Copyright (C) 2012 International Business Machines Corporation and others

GENDICT 1 "1 June 2012" "ICU MANPAGE" "ICU @VERSION@ Manual"
NAME
gendict - Compiles word list into ICU string trie dictionary
SYNOPSIS
gendict [ "--uchars" | "--bytes" "--transform" " transform" ] [ "-h, -?, --help" ] [ "-V, --version" ] [ "-c, --copyright" ] [ "-v, --verbose" ] [ "-i, --icudatadir" " directory" ] " input-file" " output-file"
DESCRIPTION
gendict reads the word list from dictionary-file and creates a string trie dictionary file. Normally this data file has the .dict extension.

Words begin at the beginning of a line and are terminated by the first whitespace. Lines that begin with whitespace are ignored.

OPTIONS

"-h, -?, --help" Print help about usage and exit.

"-V, --version" Print the version of gendict and exit.

"-c, --copyright" Embeds the standard ICU copyright into the output-file .

"-v, --verbose" Display extra informative messages during execution.

"-i, --icudatadir" " directory" Look for any necessary ICU data files in directory . For example, the file pnames.icu must be located when ICU's data is not built as a shared library. The default ICU data directory is specified by the environment variable ICU_DATA . Most configurations of ICU do not require this argument.

"--uchars" Set the output trie type to UChar. Mutually exclusive with --bytes.

"--bytes" Set the output trie type to Bytes. Mutually exclusive with --uchars.

"--transform" Set the transform type. Should only be specified with --bytes. Currently supported transforms are: offset-<hex-number>, which specifies an offset to subtract from all input characters. It should be noted that the offset transform also maps U+200D to 0xFF and U+200C to 0xFE, in order to offer compatibility to languages that require these characters. A transform must be specified for a bytes trie, and when applied to the non-value characters in the input-file must produce output between 0x00 and 0xFF.

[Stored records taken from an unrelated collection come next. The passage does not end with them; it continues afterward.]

crystal  case  method  result
gaseous RhOCl2  name: dichlorooxorhodium  ωB97M-V without VV10//ωB97X-D3(BJ)  dipole moment 0.70 D
free pair of neutral phosphorus and bromine atoms  lowest electronic state found, positive when Br carries the partial positive charge  scalar-relativistic r2SCAN  permanent dipole moment (PDM) at R = 0.5 Å -0.45 D; permanent dipole moment (PDM) at R = 0.6 Å 0.92 D; permanent dipole moment (PDM) at R = 0.7 Å 2.47 D; permanent dipole moment (PDM) at R = 0.8 Å 2.75 D; permanent dipole moment (PDM) at R = 0.9 Å 2.72 D; permanent dipole moment (PDM) at R = 1 Å 2.55 D
gaseous Al(CH3CH(CH3)O)(C2H5)(CH3)  -  ωB97X-D3(BJ)  dipole moment 0.93 D
gaseous SiF3I  -  PBE0-D3(BJ)  electric dipole moment 1.23 D; highest occupied molecular orbital energy -8.63 eV; theoretical HOMO-LUMO gap (E_LUMO − E_HOMO) 7.66 eV; vibrational zero-point energy 27.1 kJ mol⁻¹; standard-state entropy at 298 K 329 J/(mol K)
an isolated pair of neutral B and Re atoms  lowest electronic state found, positive if the Re end is positive  scalar-relativistic r2SCAN  permanent dipole moment (PDM) at R = 0.5 Å 1.64 D; permanent dipole moment (PDM) at R = 0.6 Å 2.14 D; permanent dipole moment (PDM) at R = 0.7 Å 2.59 D; permanent dipole moment (PDM) at R = 0.8 Å 2.91 D; permanent dipole moment (PDM) at R = 0.9 Å -1.18 D; permanent dipole moment (PDM) at R = 1 Å 1.48 D
gaseous ZnMePh  name: methyl(phenyl)zinc  ωB97M-V without VV10//ωB97X-D3(BJ)  dipole moment 0.19 D
gaseous GaMe3(SMe2)  name: (dimethyl sulfide)trimethylgallium  ωB97M-V without VV10//ωB97X-D3(BJ)  dipole moment 3.77 D
gaseous Ir(HCOO)F5  -  ωB97X-D3(BJ)  dipole moment 6.29 D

" input-file" The source file to read.

" output-file" The file to write the output dictionary to.

CAVEATS
The input-file is assumed to be encoded in UTF-8. The integers in the input-file that are used as values must be made up of ASCII digits. They may be specified either in hex, by using a 0x prefix, or in decimal. Either --bytes or --uchars must be specified.
ENVIRONMENT

10 ICU_DATA Specifies the directory containing ICU data. Defaults to @thepkgicudatadir@/@PACKAGE@/@VERSION@/ . Some tools in ICU depend on the presence of the trailing slash. It is thus important to make sure that it is present if ICU_DATA is set.

AUTHORS
Maxime Serrano
VERSION
1.0
COPYRIGHT
Copyright (C) 2012 International Business Machines Corporation and others
SEE ALSO
http://www.icu-project.org/userguide/boundaryAnalysis.html